* _Try it_
Look through the data below and extract, unchanged, the lines from the one that contains "PET-OMAD-S (machine-learned potential)" to the one that contains "GGA-PBEsol predicts that MgAg2SiSe2S2", both included.

* _Data shown_

According to r2SCAN+rVV10, Hg3 Se1 Te2 [#44] (remark: only rough, in a semimetal) has a middle principal plasma frequency normalised by the highest of 0.72.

Formula, Symmetry, Case, Functional, Remark, E_vac − EF [eV]
AgAu3Sc2, -, "(110) film, around 12 Å in thickness", PBEsol, -, 4.28
CrTa2, #139, "(001) facet, 4.8 Å thick layer", PBEsol, -, 3.87
Ni7Ti6, #166, "(10-11) facet, 8.1 Å thick layer", r2SCAN+rVV10, -, 4.08
SnWS4, #59, "sheet, layer count 2", rVV10, -, 6.06
Ga2Pt4Ca3, #12, "(010) facet, 8.5 Å thick layer", WC, -, 3.35
AgPt2Ru3, #8, "(010) facet, 4.1 Å thick layer", r2SCAN, -, 4.62
TiNb3Hf2C6, #12, "(100) facet, 9.5 Å thick layer", vdW-DF-C09, -, 3.42
In4CuAu, #123, "(101) facet, 3.7 Å thick layer", PBEsol, doubtful, 3.98
RhTaSi, #62, "(100) facet, 9.5 Å thick layer", BEEF-vdW, -, 4.96
GaZn2Ir3, #65, "(010) facet, 19.1 Å thick layer", OFR2, -, 4.98
RhFe5, #12, "(100) facet, 8.6 Å thick layer", r2SCAN+rVV10, -, 3.77
CoHfAs, #62, "(010) facet, 9.4 Å thick layer", r2SCAN, -, 4.25
YTi2Al4, I4/mmm, "(100) surface, 10.3 Å film", rMS-RPBEl, -, 4.27
RuBaP, #129, "(100) facet, 6.0 Å thick layer", vdW-DF2, -, 3.28
TiNbNi2Zn2, -, "(10-10) film, about 15 Å thick, with Pd for the outermost Ni", r2SCAN, -, 4.73
Zn2AgHf2, #127, "(101) facet, 10.2 Å thick layer", PBEsol, -, 3.85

DFT results

r²SCAN predicts that O8S2ScTl [P-3m1] (remark: doubtful) has an average electron effective mass of 1.27 m0.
First-principles data

PET-OMat-S (machine-learned potential) predicts that Zr8Ni3Ge (P422) has a C44 of 36.62 GPa, a polycrystalline Poisson's ratio ν (Hill average) of 0.390, a longitudinal sound velocity v_l (polycrystalline) of 4.542 km s⁻¹, a S-wave velocity of the polycrystalline material of 1.926 km s⁻¹ and a Debye temperature from elastic constants of 243.6 K.
r²SCAN gives defect chalcopyrite manganese selenogallate (-3.6% biaxial strain in the (001) plane) (remark: without LO-TO splitting) a highest phonon wavenumber at q = 0 (without LO–TO splitting) of 258 cm^-1. When unstrained MnGa2Se4 (I-4) is measured, the highest zone-centre phonon is 255.3 cm⁻¹ (single crystal, 295 K, polarised Raman).
r²SCAN predicts that MnHfN2 (P3m1) (on the lattice of ZnHfN2) has a theoretical E_gap of 0.00 eV.
GGA-PBEsol gives Ag2GeTe3 (Imm2) a min. optical phonon freq. at Γ (imag. as negative) of 25.19 cm^-1.
GGA-PBEsol predicts that ZnInAlS4 (I-4) (-1.5% biaxial strain in the (100) plane) has a V/N of 21.8 Å3/atom.
HSE predicts that RaSrSeTe (R3m) (on the lattice of BaSrSeTe) has a mean nearest-neighbour distance of 3.256 Å and an average nearest-neighbor distance at the 6-coordinate Ra site of 3.424 Å.
rVV10 gives ordered VSe0.25S1.75 (R3m) a mean density of states in a window of roughly ±0.4 eV centred on E_F of 0.623 states/eV per atom, a spin polarization ratio near the Fermi energy of 8.61 %, a VRH shear modulus G of 23.09 GPa, an E_Hill of 58.64 GPa, a max. Γ phonon freq. (computed cell) of 394.9 cm^-1 and a largest single-site spin moment (m_max) of 0.672 μB.
DFT-LDA gives AlGaSe3 (Cc) a V/N of 26.3 Å3/atom.
GGA-PBEsol gives RuNiGe2 (P4/mmm) a mean density of states in a window of roughly ±0.2 eV centred on E_F of 0.507 states/eV per atom, a mean Fermi speed of 4.234 10⁵ m/s, a VRH shear modulus G of 46.81 GPa, an E_Hill of 130.0 GPa, a C11 of 283.0 GPa and a C12 of 143.1 GPa.
GGA-PBEsol predicts that Mg2Cd3S4Se (Imm2) (+0.75% biaxial strain in the (001) plane) (remark: without LO-TO splitting) has a highest phonon wavenumber at q = 0 (without LO–TO splitting) of 359 cm^-1.
HISS predicts that K2AlTlTe4 (I-42m) has a theoretical E_gap of 1.69 eV.
GGA-PBEsol predicts that PbHg2MgTeS3 (P1) has a bulk modulus of 29 GPa.
SevenNet-l3i5 (machine-learned potential) gives MgNiP (P-6m2) a VRH shear modulus G of 26.16 GPa, an E_Hill of 70.25 GPa, a C11 of 189.5 GPa, a C12 of 126.6 GPa, a C13 of 48.42 GPa and a C33 of 51.44 GPa.
PET-OMAD-S (machine-learned potential) gives BeGeSb2 (I-42d) (remark: without LO-TO splitting) a highest phonon wavenumber at q = 0 (without LO–TO splitting) of 504 cm^-1.
r2SCAN+rVV10 predicts that PdTeSe (P21/c) (+1.6% uniaxial strain along [010]) has a V/N of 22.6 Å3/atom.
GGA-PBEsol predicts that MgAg2SiSe2S2 (Pc) has a V/N of 22.6 Å3/atom.
GGA-PBEsol gives cupric sulfate (I-4) (on the lattice of AgSO4) (remark: doubtful: the cells may be in different spin or electronic states, so their differences needn't come from the stated change) a theoretical E_gap of 0.47 eV.
PET-OMAD-S+D3(BJ) (machine-learned potential) gives MgCu2In2S5 (Cm) (+3% biaxial strain in the (010) plane) an E(ε) − E(0) of 13.07 meV atom⁻¹ and an average in-plane normal stress (+ tensile, − compressive) of 3.403 GPa.
r²SCAN gives CuGa3As2Se2 (P-4m2) (at 4.5 GPa) a V/N of 21.1 Å3/atom.
MS1 gives Pb2OFBr (Cmme) a formation enthalpy of -1.48 eV per atom.
GGA-PBEsol gives W2TaVC4 (R-3m) a C33 of 568.7 GPa, a C44 of 255.7 GPa, a polycrystalline Poisson's ratio ν (Hill average) of 0.257, a longitudinal sound velocity v_l (polycrystalline) of 6.901 km s⁻¹, a S-wave velocity of the polycrystalline material of 3.947 km s⁻¹ and a Debye temperature from elastic constants of 604.9 K.
vdW-DF-cx gives CaZnGe (P4/nmm) a min. optical phonon freq. at Γ (imag. as negative) of 82.57 cm^-1.
rev-vdW-DF2 gives rhombohedral graphite (C) (R-3m) (remark: doubtful: the k-mesh, or the interpolation on it, may be too coarse; without LO-TO splitting) a highest phonon wavenumber at q = 0 (without LO–TO splitting) of 1562 cm^-1. Experimentally, C (diamond, Fd-3m) has a highest zone-centre phonon of 1332.3 cm⁻¹ (Raman).
r²SCAN predicts that HfCuIn (P63mc) has a V/N of 18.6 Å3/atom.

* _Answer to the problem_
PET-OMAD-S (machine-learned potential) gives BeGeSb2 (I-42d) (remark: without LO-TO splitting) a highest phonon wavenumber at q = 0 (without LO–TO splitting) of 504 cm^-1.
r2SCAN+rVV10 predicts that PdTeSe (P21/c) (+1.6% uniaxial strain along [010]) has a V/N of 22.6 Å3/atom.
GGA-PBEsol predicts that MgAg2SiSe2S2 (Pc) has a V/N of 22.6 Å3/atom.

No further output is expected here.